Kabocha squash and fennel soup with crème fraîche and candied pumpkin seeds
Kabocha Squash and Fennel Soup
With crème fraîche and candied pumpkin seeds
Chef Scott loves this rich and creamy soup recipe he adapted from Suzanne Goin’s Sunday Suppers at Lucques. The deep red orange hue of the kabocha squash makes for a stunning soup, especially when accented with crème fraîche and spiced and candied pumpkin seeds. You can substitute another squash (like butternut) but it’s worth seeking out a kabocha for it’s excellent sweetness, earthy flavor, and custardy texture.
Total time: 1.5 hours (including the roasting of the squash)
Active time: 30 minutes
2 pounds kabocha squash
2 medium bulbs of fresh fennel
2 cups sliced onions
4 tablespoons extra virgin olive oil
4 tablespoons unsalted butter
2 teaspoons fennel seeds
1 tablespoon thyme leaves
2 chiles de árbol
3/4 cup sherry
10 cups chicken or vegetable stock or water
1/4 cup crème fraîche
Candied pumpkin seeds (see recipe below)
Freshly ground pepper
- Preheat the oven to 400 degrees.
- Cut the squash in half lengthwise and remove the seeds. Place the squash on a foil-lined sheet pan, flesh side down. Roast in the oven until soft, about 35-40 minutes. When it’s cool enough to handle, scoop out all of the squash meat and add it to a large soup pot.

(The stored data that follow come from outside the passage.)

DFT results

rhombohedral Pd in R-3m by GFN1-xTB (tight binding) => volume per atom 15.9 Å^3/atom; vs lab value: Pd (Fm-3m): volume 14.75 Å³/atom (diffraction)
trigonal Zr<sub>2</sub>HfSe<sub>3</sub>Te<sub>3</sub> in P3m1, at 1.5 GPa by r²SCAN+D3(BJ) => volume per atom 26.7 Å^3/atom
tetragonal ordered SrTe<sub>0.25</sub>Se<sub>0.75</sub> in P4/mmm by r²SCAN+D3(BJ) => volume per atom 32.1 Å^3/atom
Na2YScSe2S2 in P2/m by r2SCAN => volume per atom 22.9 Å^3/atom
PdCu2 in C2/m, +2.4% uniaxial strain along [100] by MACE-MPA-0 (machine-learned potential) => volume per atom 13.3 Å^3/atom
tetragonal LuYO<sub>2</sub>H<sub>2</sub> in P-4m2 by LDA => volume per atom 11.3 Å^3/atom
hexagonal MoVSe<sub>4</sub> in P-6m2 by BEEF-vdW => volume per atom 22.4 Å^3/atom
rhombohedral ordered Mg<sub>0.2</sub>Cd<sub>0.8</sub>S<sub>0.4</sub>Se<sub>0.6</sub> in R3m, -3% uniaxial strain along [0001] by r2SCAN => volume per atom 26.6 Å^3/atom
trigonal SrClI in P3m1 by r²SCAN+rVV10 => volume per atom 37.2 Å^3/atom
rhombohedral Al<sub>4</sub>C<sub>3</sub>, -1% biaxial strain in the (10-10) plane by r2SCAN => volume per atom 11.3 Å^3/atom; vs lab value: unstrained Al4C3 (R-3m): volume 11.42 Å³/atom (diffraction)
RuPdSi2 in Fm-3m by SCAN+rVV10 => volume per atom 12.9 Å^3/atom
hexagonal Ru<sub>6</sub>TaW in P-6m2 by HSE06 => volume per atom 14.1 Å^3/atom
orthorhombic ordered SrSe<sub>0.25</sub>S<sub>0.75</sub> in Cmmm by PET-OMat-S (machine-learned potential) => volume per atom 28.7 Å^3/atom
cubic FeYSr<sub>2</sub>O<sub>6</sub> in Fm-3m by MACE-MPA-0 (machine-learned potential) (remark: not the ground state) => volume per atom 13.6 Å^3/atom
rhombohedral HgZn<sub>6</sub>S<sub>6</sub>Se in R3m by HSE06 => volume per atom 21.2 Å^3/atom
orthorhombic ordered CdS<sub>0.5</sub>Te<sub>0.5</sub> in Pmn2<sub>1</sub>, at 1.5 GPa by Stillinger-Weber (force field) => volume per atom 28.3 Å^3/atom
AuAgCl6 in R-3, -0.5% biaxial strain in the (0001) plane by CHGNet 0.3.0 (machine-learned potential) => volume per atom 24.4 Å^3/atom
monoclinic Ni<sub>2</sub>PtCoAl<sub>8</sub> in C2/m by r²SCAN-L => volume per atom 13.5 Å^3/atom
tetragonal HfY<sub>2</sub>O<sub>3</sub> in I4/mmm by PBEsol => volume per atom 12.9 Å^3/atom
tetragonal TiSi<sub>2</sub>C<sub>3</sub> in I-4m2, +1.5% uniaxial strain along [001] by MACE-MPA-0+D3(BJ) (machine-learned potential) => volume per atom 11.2 Å^3/atom
tetragonal Ag<sub>2</sub>ScSr in P4/mmm by PBEsol => volume per atom 23.3 Å^3/atom
rhombohedral InZnPTe in R3m by PBEsol => volume per atom 26.6 Å^3/atom
Ta2Ru in P-3m1 by LDA => volume per atom 15.7 Å^3/atom
zinc-blende BeSe in F-43m, +0.5% biaxial strain in the (001) plane by r²SCAN+rVV10 => volume per atom 17.2 Å^3/atom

- Cut the fennel and onion into thin slices. Sauté in a sauce pot with butter and olive oil. Season with salted pepper. Cook for about 35 minutes, until tender and slightly caramelized. Add to the squash mixture in the soup pot.
- Toast the fennel seeds in a small pan over medium heat for two to three minutes, until the seeds release their aroma and are lightly browned. Pound them coarsely in a mortar.
- In a separate sauce pot, add the sherry and reduce by half. Add it to the soup pot.
- Add the ground fennel seeds, thyme, chiles, salt, and freshly ground black pepper to the soup pot.
- Add the stock and bring it to a boil. Turn down the heat and simmer for 20 minutes. Take off the heat and let cool slightly.
- In batches, process the squash mixture in a food processor until smooth.
- Strain the soup through a semi-fine strainer, removing the solids and discarding them.
- Pour the soup into six bowls, spoon some crème fraîche in the center of each, and scatter the pumpkin seeds over the top. Or serve family-style in a tureen with the crème fraîche and pumpkin seeds on the side.
Candied pumpkin seeds
1/4 teaspoon cumin seeds
2 teaspoons unsalted butter
1/2 cup raw pumpkin seeds
1 tablespoon granulated sugar
Generous pinch each of ground cinnamon, paprika, and cayenne pepper
1 teaspoon honey
1. Toast the cumin seeds in a small pan over medium heat two to three minutes, until they release their aroma and are lightly browned. Pound them coarsely in a mortar.
2. Melt the butter in a cumin pan over medium heat. Add the pumpkin seeds and sugar, and then sprinkle the spices and a healthy pinch of salt over them. Toss the pumpkin seeds to coat them well with the butter, and cook a few minutes, until they just begin to pop and color slightly.
3. Turn off the heat, and wait 30 seconds. Add the honey, tossing well to coat the pumpkin seeds. Spread on a plate and let them cool.